Since i am a knitter, seamstress, somewhat spinner, and all-around fiber artist i feel like i should have more sympathy for the spider. they’re spinners too. and they eat other bugs, which is helpful. They should be, like, my totem animal or something. I should be inspired by their webby, silky ways.
But I’m not because I hate them. They freak the holy bejeezus out of me, and I cannot tolerate their creepy ways, with their spindly legs and their crawly ickyness. Spiders are terrible. However, I feel guilty about killing them, and so when I see one, I catch it in a paper towel and run around screaming until I manage to throw it outside. Then I come back inside and have about 3 consecutive panic attacks and throw away the clothes I was wearing. Then I wash myself with steel wool and bleach, but still think it might be crawling on me. So I sleep with one eye open, and my mouth taped shut so spiders don’t crawl in. And i shave my head in case one is in my hair. Spiders are terrible.

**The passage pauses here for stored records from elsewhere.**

Relaxed crystal structures

InNb3O6 (P-62m), relaxed in r2SCAN:
{"group": "P-62m", "cell": {"a": 5.128, "c": 6.917}, "sites": [["In", "1b", 0, 0, 0.5], ["Nb", "3f", 0.3532, 0, 0], ["O", "6i", 0.6816, 0, 0.1738]]}

InMo3O6 (P-62m), relaxed in r2SCAN:
{"group": "P-62m", "cell": {"a": 4.928, "c": 7.078}, "sites": [["In", "1b", 0, 0, 0.5], ["Mo", "3f", 0.3336, 0, 0], ["O", "6i", 0.6678, 0, 0.172]]}

InMo3O6 (P6322), relaxed in r2SCAN:
{"group": "P6_322", "cell": {"a": 4.928, "c": 14.173}, "sites": [["In", "2c", "1/3", "2/3", 0.25], ["Mo", "6g", 0.3333, 0, 0], ["O", "12i", 0.6655, -0.0012, 0.0859]]}

InNb2MoO6 (Amm2), relaxed in r2SCAN:
{"group": "Amm2", "cell": {"a": 6.936, "b": 8.716, "c": 5.029}, "sites": [["In", "2b", 0.5, 0, 0], ["Mo", "2a", 0, 0, 0.3146], ["Nb", "4d", 0, 0.1672, 0.8118], ["O", "4c", 0.1755, 0, 0.6454], ["O", "8f", 0.1755, 0.3361, 0.647]]}

InMo2O4 (P-6m2), relaxed in r2SCAN:
{"group": "P-6m2", "cell": {"a": 5.64, "c": 7.921}, "sites": [["In", "1b", 0, 0, 0.5], ["In", "1f", "2/3", "1/3", 0.5], ["Mo", "1e", "2/3", "1/3", 0], ["Mo", "3j", 0.1672, 0.8328, 0], ["O", "2h", "1/3", "2/3", 0.1532], ["O", "6n", 0.8333, 0.1667, 0.1541]]}

InMo3O6 (Cm), relaxed in r2SCAN:
{"group": "Cm", "cell": {"a": 5.058, "b": 8.782, "c": 6.983, "beta": 101.61}, "sites": [["In", "2a", 0.547, 0, 0.5], ["Mo", "2a", 0.7337, 0, 0.0235], ["Mo", "4b", 0.1668, 0.1428, 0.0179], ["O", "2a", 0.0851, 0, 0.2311], ["O", "4b", 0.0545, 0.3291, 0.1686], ["O", "2a", 0.3168, 0, 0.8457], ["O", "4b", 0.8019, 0.1754, 0.8514]]}

InTiMo2O6 (Amm2), relaxed in r2SCAN:
{"group": "Amm2", "cell": {"a": 6.848, "b": 8.495, "c": 4.904}, "sites": [["In", "2b", 0.5, 0, 0], ["Ti", "2a", 0, 0, 0.322], ["Mo", "4d", 0, 0.1669, 0.8205], ["O", "4c", 0.176, 0, 0.6558], ["O", "8f", 0.1756, 0.3339, 0.6524]]}

InTiMo2O6 (Amm2), relaxed in r2SCAN0:
{"group": "Amm2", "cell": {"a": 6.977, "b": 8.455, "c": 4.864}, "sites": [["In", "2b", 0.5, 0, 0], ["Ti", "2a", 0, 0, 0.3381], ["Mo", "4d", 0, 0.1716, 0.8238], ["O", "4c", 0.1709, 0, 0.6653], ["O", "8f", 0.1705, 0.3364, 0.6559]]}

In2Nb3Mo3O12 (Pmm2), relaxed in r2SCAN:
{"group": "Pmm2", "cell": {"a": 6.935, "b": 8.625, "c": 4.984}, "sites": [["In", "1c", 0.5, 0, 0.01], ["In", "1d", 0.5, 0.5, 0.495], ["Mo", "1a", 0, 0, 0.3334], ["Mo", "2g", 0, 0.3331, 0.333], ["Nb", "1b", 0, 0.5, 0.8341], ["Nb", "2g", 0, 0.1669, 0.8327], ["O", "2e", 0.1774, 0, 0.6643], ["O", "4i", 0.1776, 0.3344, 0.662], ["O", "2f", 0.1767, 0.5, 0.1715], ["O", "4i", 0.1766, 0.1661, 0.1687]]}

In4Nb7Mo5O24 (Amm2), relaxed in r2SCAN:
{"group": "Amm2", "cell": {"a": 6.938, "b": 17.333, "c": 10.011}, "sites": [["In", "2b", 0.5, 0, 0.0047], ["In", "2b", 0.5, 0, 0.5], ["In", "4e", 0.5, 0.2505, 0.2532], ["Mo", "2a", 0, 0, 0.1644], ["Mo", "4d", 0, 0.0833, 0.9176], ["Mo", "4d", 0, 0.2515, 0.4164], ["Nb", "2a", 0, 0, 0.6717], ["Nb", "4d", 0, 0.0859, 0.4117], ["Nb", "4d", 0, 0.1668, 0.1633], ["Nb", "4d", 0, 0.1662, 0.6663], ["O", "4c", 0.1752, 0, 0.3309], ["O", "4c", 0.1762, 0, 0.8378], ["O", "8f", 0.1771, 0.0819, 0.0808], ["O", "8f", 0.1758, 0.0816, 0.5814], ["O", "8f", 0.1766, 0.1689, 0.331], ["O", "8f", 0.1762, 0.1659, 0.8343], ["O", "8f", 0.1773, 0.2501, 0.0818]]}

In4Nb7Mo5O24 (Pm), relaxed in r2SCAN:
{"group": "Pm", "cell": {"a": 10.01, "b": 6.934, "c": 10.013, "beta": 119.98}, "sites": [["In", "1b", 0.008, 0.5, 0], ["In", "1b", 0.507, 0.5, -0.0016], ["In", "1b", 0.0088, 0.5, 0.5018], ["In", "1b", 0.5118, 0.5, 0.4997], ["Mo", "1a", 0.1671, 0, -0.0007], ["Mo", "1a", 0.6704, 0, 0.0003], ["Mo", "1a", 0.1681, 0, 0.4968], ["Mo", "1a", 0.6688, 0, 0.499], ["Mo", "1a", 0.0013, 0, 0.1656], ["Nb", "1a", 0.5002, 0, 0.1662], ["Nb", "1a", 0.0009, 0, 0.6646], ["Nb", "1a", 0.5024, 0, 0.667], ["Nb", "1a", 0.3325, 0, 0.3318], ["Nb", "1a", 0.8346, 0, 0.33], ["Nb", "1a", 0.3341, 0, 0.8318], ["Nb", "1a", 0.8359, 0, 0.8336], ["O", "2c", 0.333, 0.1761, -0.0012], ["O", "2c", 0.8369, 0.1761, 0.0016], ["O", "2c", 0.3338, 0.1764, 0.4988], ["O", "2c", 0.8344, 0.1765, 0.4978], ["O", "2c", 0.0031, 0.1759, 0.3315], ["O", "2c", 0.5019, 0.1764, 0.3347], ["O", "2c", 0.0033, 0.1768, 0.8352], ["O", "2c", 0.5041, 0.1761, 0.8359], ["O", "2c", 0.1644, 0.176, 0.163], ["O", "2c", 0.6673, 0.1764, 0.1627], ["O", "2c", 0.167, 0.1762, 0.6618], ["O", "2c", 0.6683, 0.1765, 0.6642]]}

In4Nb7Mo5O24 (P21/m), relaxed in r2SCAN:
{"group": "P2_1/m", "cell": {"a": 10.009, "b": 13.875, "c": 10.013, "beta": 119.98}, "sites": [["In", "2a", 0, 0, 0], ["In", "2b", 0.5, 0, 0], ["In", "2c", 0, 0, 0.5], ["In", "2d", 0.5, 0, 0.5], ["Mo", "2e", 0.1606, 0.25, -0.0002], ["Mo", "2e", 0.6639, 0.25, 0.0009], ["Mo", "2e", 0.1615, 0.25, 0.4973], ["Mo", "2e", 0.6622, 0.25, 0.4995], ["Mo", "2e", -0.0051, 0.25, 0.1661], ["Nb", "2e", 0.4938, 0.25, 0.1668], ["Nb", "2e", -0.0055, 0.25, 0.6651], ["Nb", "2e", 0.4961, 0.25, 0.6676], ["Nb", "2e", 0.326, 0.25, 0.3323], ["Nb", "2e", 0.8281, 0.25, 0.3306], ["Nb", "2e", 0.3276, 0.25, 0.8323], ["Nb", "2e", 0.8294, 0.25, 0.8341], ["O", "4f", 0.3266, 0.162, -0.0006], ["O", "4f", 0.8305, 0.162, 0.0022], ["O", "4f", 0.3274, 0.1618, 0.4994], ["O", "4f", 0.8279, 0.1618, 0.4983], ["O", "4f", -0.0035, 0.1621, 0.332], ["O", "4f", 0.4953, 0.1619, 0.3352], ["O", "4f", -0.0031, 0.1617, 0.8357], ["O", "4f", 0.4976, 0.162, 0.8365], ["O", "4f", 0.1579, 0.162, 0.1635], ["O", "4f", 0.6608, 0.1618, 0.1633], ["O", "4f", 0.1606, 0.162, 0.6624], ["O", "4f", 0.6618, 0.1618, 0.6648]]}

In4Nb7Mo5O24 (Cm), relaxed in r2SCAN:
{"group": "Cm", "cell": {"a": 10.315, "b": 18.17, "c": 6.995, "beta": 99.83}, "sites": [["In", "2a", 0.2735, 0, 0.5], ["In", "2a", 0.7668, 0, 0.5018], ["In", "4b", 0.5439, 0.2629, 0.4803], ["Nb", "2a", 0.8847, 0, 0.0429], ["Mo", "2a", 0.3839, 0, 0.0272], ["Mo", "4b", 0.1363, 0.2495, 0.0308], ["Mo", "4b", 0.1023, 0.0697, 0.0328], ["Nb", "4b", 0.592, 0.0796, 0.0303], ["Nb", "4b", 0.3475, 0.328, 0.0295], ["Nb", "4b", 0.3414, 0.1705, 0.0314], ["O", "2a", 0.0563, 0, 0.2448], ["O", "2a", 0.5694, 0, 0.2289], ["O", "4b", 0.3246, 0.2505, 0.2301], ["O", "4b", 0.0501, 0.1625, 0.1782], ["O", "4b", 0.5484, 0.1648, 0.184], ["O", "4b", 0.2977, 0.415, 0.1848], ["O", "4b", 0.2956, 0.0823, 0.186], ["O", "2a", 0.1787, 0, 0.8634], ["O", "2a", 0.6819, 0, 0.8963], ["O", "4b", 0.4338, 0.2495, 0.8945], ["O", "4b", 0.4182, 0.0893, 0.8587], ["O", "4b", 0.9222, 0.0838, 0.871], ["O", "4b", 0.6676, 0.3409, 0.8668], ["O", "4b", 0.6719, 0.1601, 0.8629]]}

Relaxed structures from a DFT study of Hf on Ir's site in Ir (Fm-3m)

They can include metastable forms and reference structures, such as a clean host or a free molecule. Learned potentials proposed many of the starting structures, and made any amorphous part.

A periodic cell (HfIr215), relaxed in r2SCAN:
216
Lattice="0 11.5368 11.5368 11.5368 0 11.5368 11.5368 11.5368 0" pbc="T T T"
Hf 0 0 0
Ir 1.939 1.939 0
Ir 3.872 3.872 0
Ir 5.768 5.768 0
Ir 7.665 7.665 0
Ir 9.598 9.598 0
Ir 1.939 0 1.939
Ir 0 1.939 1.939
Ir 3.846 1.924 1.924
Ir 1.924 3.846 1.924
Ir 5.771 3.845 1.926
Ir 3.845 5.771 1.926
Ir 7.692 5.766 1.926
Ir 5.766 7.692 1.926
Ir 9.612 7.69 1.924
Ir 7.69 9.612 1.924
Ir 11.537 9.598 1.939
Ir 9.598 11.537 1.939
Ir 1.924 1.924 3.846
Ir 5.771 1.926 3.845
Ir 3.844 3.844 3.844
Ir 7.691 3.846 3.846
Ir 1.926 5.771 3.845
Ir 5.768 5.768 3.847
Ir 9.611 5.766 3.845
Ir 3.846 7.691 3.846
Ir 7.693 7.693 3.844
Ir 5.766 9.611 3.845
Ir 9.612 9.612 3.846
Ir 11.537 11.537 3.838
Ir 3.872 0 3.872
Ir 0 3.872 3.872
Ir 11.537 7.665 3.872
Ir 7.665 11.537 3.872
Ir 5.768 0 5.768
Ir 3.845 1.926 5.771
Ir 7.692 1.926 5.766
Ir 1.926 3.845 5.771
Ir 5.768 3.847 5.768
Ir 9.611 3.845 5.766
Ir 0 5.768 5.768
Ir 3.847 5.768 5.768
Ir 7.69 5.768 5.768
Ir 11.537 5.768 5.768
Ir 1.926 7.692 5.766
Ir 5.768 7.69 5.768
Ir 9.611 7.692 5.771
Ir 13.462 7.692 5.771
Ir 3.845 9.611 5.766
Ir 7.692 9.611 5.771
Ir 11.537 9.615 5.767
Ir 15.382 9.611 5.771
Ir 5.768 11.537 5.768
Ir 9.615 11.537 5.767
Ir 13.459 11.537 5.767
Ir 7.692 13.462 5.771
Ir 11.537 13.459 5.767
Ir 9.611 15.382 5.771
Ir 7.665 0 7.665
Ir 5.766 1.926 7.692
Ir 9.612 1.924 7.69
Ir 3.846 3.846 7.691
Ir 7.693 3.844 7.693
Ir 11.537 3.872 7.665
Ir 1.926 5.766 7.692
Ir 5.768 5.768 7.69
Ir 9.611 5.771 7.692
Ir 13.462 5.771 7.692
Ir 0 7.665 7.665
Ir 3.844 7.693 7.693
Ir 7.691 7.691 7.691
Ir 11.537 7.692 7.692
Ir 15.383 7.691 7.691
Ir 1.924 9.612 7.69
Ir 5.771 9.611 7.692
Ir 9.614 9.614 7.692
Ir 13.459 9.614 7.692
Ir 17.303 9.611 7.692
Ir 3.872 11.537 7.665
Ir 7.692 11.537 7.692
Ir 11.537 11.537 7.692
Ir 15.381 11.537 7.692
Ir 5.771 13.462 7.692
Ir 9.614 13.459 7.692
Ir 13.459 13.459 7.692
Ir 7.691 15.383 7.691
Ir 11.537 15.381 7.692
Ir 9.611 17.303 7.692
Ir 9.598 0 9.598
Ir 7.69 1.924 9.612
Ir 11.537 1.939 9.598
Ir 5.766 3.845 9.611
Ir 9.612 3.846 9.612
Ir 3.845 5.766 9.611
Ir 7.692 5.771 9.611
Ir 11.537 5.767 9.615
Ir 15.382 5.771 9.611
Ir 1.924 7.69 9.612
Ir 5.771 7.692 9.611
Ir 9.614 7.692 9.614
Ir 13.459 7.692 9.614
Ir 17.303 7.692 9.611
Ir 0 9.598 9.598
Ir 3.846 9.612 9.612
Ir 7.692 9.614 9.614
Ir 11.537 9.614 9.614
Ir 15.382 9.614 9.614
Ir 1.939 11.537 9.598
Ir 5.767 11.537 9.615
Ir 9.614 11.537 9.614
Ir 13.46 11.537 9.614
Ir 17.307 11.537 9.615
Ir 7.692 13.459 9.614
Ir 11.537 13.46 9.614
Ir 15.382 13.459 9.614
Ir 5.771 15.382 9.611
Ir 9.614 15.382 9.614
Ir 13.459 15.382 9.614
Ir 7.692 17.303 9.611
Ir 11.537 17.307 9.615
Ir 9.598 1.939 11.537
Ir 11.537 3.838 11.537
Ir 7.665 3.872 11.537
Ir 5.768 5.768 11.537
Ir 9.615 5.767 11.537
Ir 13.459 5.767 11.537
Ir 3.872 7.665 11.537
Ir 7.692 7.692 11.537
Ir 11.537 7.692 11.537
Ir 15.381 7.692 11.537
Ir 1.939 9.598 11.537
Ir 5.767 9.615 11.537
Ir 9.614 9.614 11.537
Ir 13.46 9.614 11.537
Ir 17.307 9.615 11.537
Ir 3.838 11.537 11.537
Ir 7.692 11.537 11.537
Ir 11.537 11.537 11.537
Ir 15.382 11.537 11.537
Ir 19.235 11.537 11.537
Ir 5.767 13.459 11.537
Ir 9.614 13.46 11.537
Ir 13.46 13.46 11.537
Ir 17.307 13.459 11.537
Ir 7.692 15.381 11.537
Ir 11.537 15.382 11.537
Ir 15.381 15.381 11.537
Ir 9.615 17.307 11.537
Ir 13.459 17.307 11.537
Ir 11.537 19.235 11.537
Ir 7.692 5.771 13.462
Ir 11.537 5.767 13.459
Ir 5.771 7.692 13.462
Ir 9.614 7.692 13.459
Ir 13.459 7.692 13.459
Ir 7.692 9.614 13.459
Ir 11.537 9.614 13.46
Ir 15.382 9.614 13.459
Ir 5.767 11.537 13.459
Ir 9.614 11.537 13.46
Ir 13.46 11.537 13.46
Ir 17.307 11.537 13.459
Ir 7.692 13.459 13.459
Ir 11.537 13.46 13.46
Ir 15.382 13.459 13.459
Ir 19.227 13.461 13.461
Ir 9.614 15.382 13.459
Ir 13.459 15.382 13.459
Ir 17.303 15.382 13.462
Ir 21.149 15.383 13.461
Ir 11.537 17.307 13.459
Ir 15.382 17.303 13.462
Ir 13.461 19.227 13.461
Ir 15.383 21.149 13.461
Ir 9.611 5.771 15.382
Ir 7.691 7.691 15.383
Ir 11.537 7.692 15.381
Ir 5.771 9.611 15.382
Ir 9.614 9.614 15.382
Ir 13.459 9.614 15.382
Ir 7.692 11.537 15.381
Ir 11.537 11.537 15.382
Ir 15.381 11.537 15.381
Ir 9.614 13.459 15.382
Ir 13.459 13.459 15.382
Ir 17.303 13.462 15.382
Ir 21.149 13.461 15.383
Ir 11.537 15.381 15.381
Ir 15.383 15.383 15.383
Ir 19.23 15.381 15.381
Ir 13.462 17.303 15.382
Ir 17.305 17.305 15.384
Ir 15.381 19.23 15.381
Ir 13.461 21.149 15.383
Ir 9.611 7.692 17.303
Ir 7.692 9.611 17.303
Ir 11.537 9.615 17.307
Ir 9.615 11.537 17.307
Ir 13.459 11.537 17.307
Ir 11.537 13.459 17.307
Ir 15.382 13.462 17.303
Ir 13.462 15.382 17.303
Ir 17.305 15.384 17.305
Ir 15.384 17.305 17.305
Ir 19.227 17.305 17.305
Ir 17.305 19.227 17.305
Ir 11.537 11.537 19.235
Ir 13.461 13.461 19.227
Ir 15.381 15.381 19.23
Ir 17.305 17.305 19.227
Ir 19.23 19.23 19.23
Ir 21.149 21.149 19.227
Ir 15.383 13.461 21.149
Ir 13.461 15.383 21.149
Ir 21.149 19.227 21.149
Ir 19.227 21.149 21.149

Relaxed structures from a DFT study of Tl on Ge's site at the extrinsic stacking fault on (111) in Ge (Fd-3m)

They can include metastable forms, forms that only their symmetry keeps from distorting, and reference structures, such as a clean host or a free molecule. Many lattices were held, and may come from another functional. Learned potentials proposed many of the starting structures, and made any amorphous part.

A periodic cell with the fault and a point defect at one site (167 Ge and 1 Tl atoms, charge -1), relaxed in r2SCAN:
168
Lattice="12.0491 -6.9566 0 0 13.9131 0 0 0 22.9983" pbc="T T T"
Ge 6.023 -3.478 2.435
Ge 10.047 -3.488 2.43
Ge 4.008 0 2.43
Ge 8.034 0 2.438
Ge 2.004 3.47 2.43
Ge 6.028 3.479 2.434
Ge 10.047 3.486 2.429
Ge 0.001 6.953 2.434
Ge 4.017 6.956 2.439
Ge 8.043 6.956 2.43
Ge 2.004 10.442 2.43
Ge 0.002 -0.001 2.564
Ge 8.034 -4.638 3.251
Ge 2.013 -1.162 3.297
Ge 6.019 -1.156 3.252
Ge 10.043 -1.168 3.251
Ge 0.002 2.322 3.297
Ge 4.018 2.319 3.25
Ge 8.041 2.323 3.251
Ge 2.009 5.789 3.252
Ge 6.033 5.8 3.252
Ge 10.04 5.795 3.296
Ge 0.001 9.275 3.25
Ge 4.011 9.28 3.252
Ge 8.035 -4.64 5.711
Ge 2.032 -1.174 5.742
Ge 6.025 -1.163 5.713
Ge 10.043 -1.159 5.713
Ge 0.001 2.344 5.742
Ge 4.015 2.317 5.711
Ge 8.031 2.319 5.713
Ge 2.006 5.798 5.713
Ge 6.025 5.793 5.713
Ge 10.019 5.783 5.741
Ge 0 9.276 5.711
Ge 4.019 9.276 5.713
Ge 10.044 -5.799 6.539
Ge 8.036 -2.32 6.534
Ge 2.008 1.158 6.54
Ge 6.025 1.157 6.534
Ge 10.041 1.16 6.534
Ge 4.016 4.637 6.534
Ge 2.01 8.117 6.534
Ge 6.027 8.114 6.534
Ge 0.001 11.595 6.539
Ge 4.032 -2.328 6.563
Ge 8.02 4.629 6.562
Ge 0.001 4.654 6.562
Ge 10.04 -5.797 9.018
Ge 4.025 -2.324 9.035
Ge 8.034 -2.32 9.015
Ge 2.011 1.16 9.019
Ge 6.024 1.159 9.015
Ge 10.042 1.16 9.014
Ge 0.001 4.647 9.035
Ge 4.017 4.636 9.015
Ge 8.025 4.633 9.035
Ge 2.008 8.116 9.015
Ge 6.026 8.116 9.015
Ge 0.001 11.591 9.019
Ge 8.032 -4.638 9.843
Ge 2.009 -1.161 9.841
Ge 6.03 -1.158 9.844
Ge 10.036 -1.157 9.844
Ge 0 2.319 9.841
Ge 4.017 2.319 9.843
Ge 8.032 2.312 9.844
Ge 2.013 5.799 9.844
Ge 6.019 5.799 9.844
Ge 10.04 5.796 9.841
Ge 0 9.273 9.843
Ge 4.016 9.268 9.844
Ge 8.031 -4.636 12.296
Ge 2.008 -1.159 12.294
Ge 6.028 -1.155 12.294
Ge 10.037 -1.16 12.294
Ge 0.001 2.318 12.294
Ge 4.02 2.321 12.296
Ge 8.036 2.315 12.294
Ge 2.014 5.797 12.294
Ge 6.024 5.802 12.294
Ge 10.043 5.798 12.293
Ge 0.001 9.273 12.296
Ge 4.014 9.272 12.294
Ge 6.018 -3.475 13.109
Ge 10.042 -3.479 13.117
Ge 0 0 13.122
Ge 4.016 0 13.117
Ge 8.033 0 13.125
Ge 2.008 3.478 13.117
Ge 6.031 3.482 13.108
Ge 10.041 3.479 13.116
Ge 0 6.949 13.108
Ge 4.016 6.957 13.126
Ge 8.033 6.956 13.117
Ge 2.008 10.435 13.117
Ge 6.012 -3.471 15.584
Ge 10.04 -3.481 15.596
Ge 0.001 0 15.603
Ge 4.015 0.003 15.596
Ge 8.033 0 15.603
Ge 2.009 3.476 15.596
Ge 6.037 3.486 15.583
Ge 10.044 3.479 15.596
Ge 0 6.942 15.583
Ge 4.016 6.957 15.604
Ge 8.035 6.959 15.596
Ge 2.005 10.435 15.596
Ge 8.017 -4.628 16.398
Ge 2.009 -1.159 16.43
Ge 6.022 -1.156 16.422
Ge 10.041 -1.163 16.422
Ge 0.001 2.319 16.429
Ge 4.034 2.33 16.398
Ge 8.037 2.322 16.422
Ge 2.009 5.794 16.422
Ge 6.029 5.801 16.422
Ge 10.042 5.798 16.429
Ge 0 9.257 16.398
Ge 4.013 9.278 16.422
Ge 8.016 -4.628 18.846
Ge 4.033 2.329 18.845
Ge 0 9.256 18.846
Ge 2.003 -1.156 18.89
Ge 6.022 -1.155 18.881
Ge 10.039 -1.164 18.881
Ge 0 2.313 18.89
Ge 8.037 2.32 18.881
Ge 2.009 5.793 18.881
Ge 6.027 5.8 18.881
Ge 10.047 5.8 18.889
Ge 4.012 9.277 18.881
Ge 10.008 -5.777 19.679
Ge 4.014 -2.316 19.702
Ge 8.027 -2.319 19.697
Ge 2.043 1.18 19.68
Ge 6.028 1.166 19.697
Ge 10.044 1.155 19.697
Ge 0 4.634 19.701
Ge 4.023 4.638 19.697
Ge 8.037 4.641 19.701
Ge 2.005 8.112 19.698
Ge 6.022 8.122 19.697
Ge 0.001 11.555 19.68
Ge 9.941 -5.739 22.115
Ge 2.11 1.218 22.115
Ge 0.001 11.477 22.115
Ge 4.004 -2.311 22.163
Ge 8.012 -2.298 22.161
Ge 10.033 1.13 22.16
Ge 6.055 1.167 22.161
Ge 0.001 4.622 22.163
Ge 8.047 4.646 22.162
Ge 4.039 4.659 22.161
Ge 2.017 8.087 22.161
Ge 5.995 8.124 22.161
Ge 6.014 -3.472 22.971
Ge 10.007 -3.459 22.961
Tl 0.002 0 22.976
Ge 4.052 0.021 22.961
Ge 8.034 0 22.975
Ge 10.043 3.438 22.961
Ge 2.045 3.498 22.961
Ge 6.037 3.485 22.97
Ge 0.001 6.944 22.97
Ge 4.018 6.957 22.975
Ge 7.999 6.978 22.962
Ge 2.008 10.396 22.962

And then i get over it, because I have a fickle heart, and just when I’ve forgotten about spiders, there’s one crawling down my wall this morning while I’m trying to eat toast, and it is HUGE! Why is it so HUGE!? What does it eat? Will it eat my cats?
But I can’t kill it, because I know my fear is irrational, and actually maybe my cats will be the ones who eat it. And I don’t know if that’s good for the cats, but it would certainly be bad for the spider. So I put it outside. And then died a little bit because I had to get near it to move it. I hope it’s not waiting for me when I leave for work in a few minutes. I don’t want a confrontation.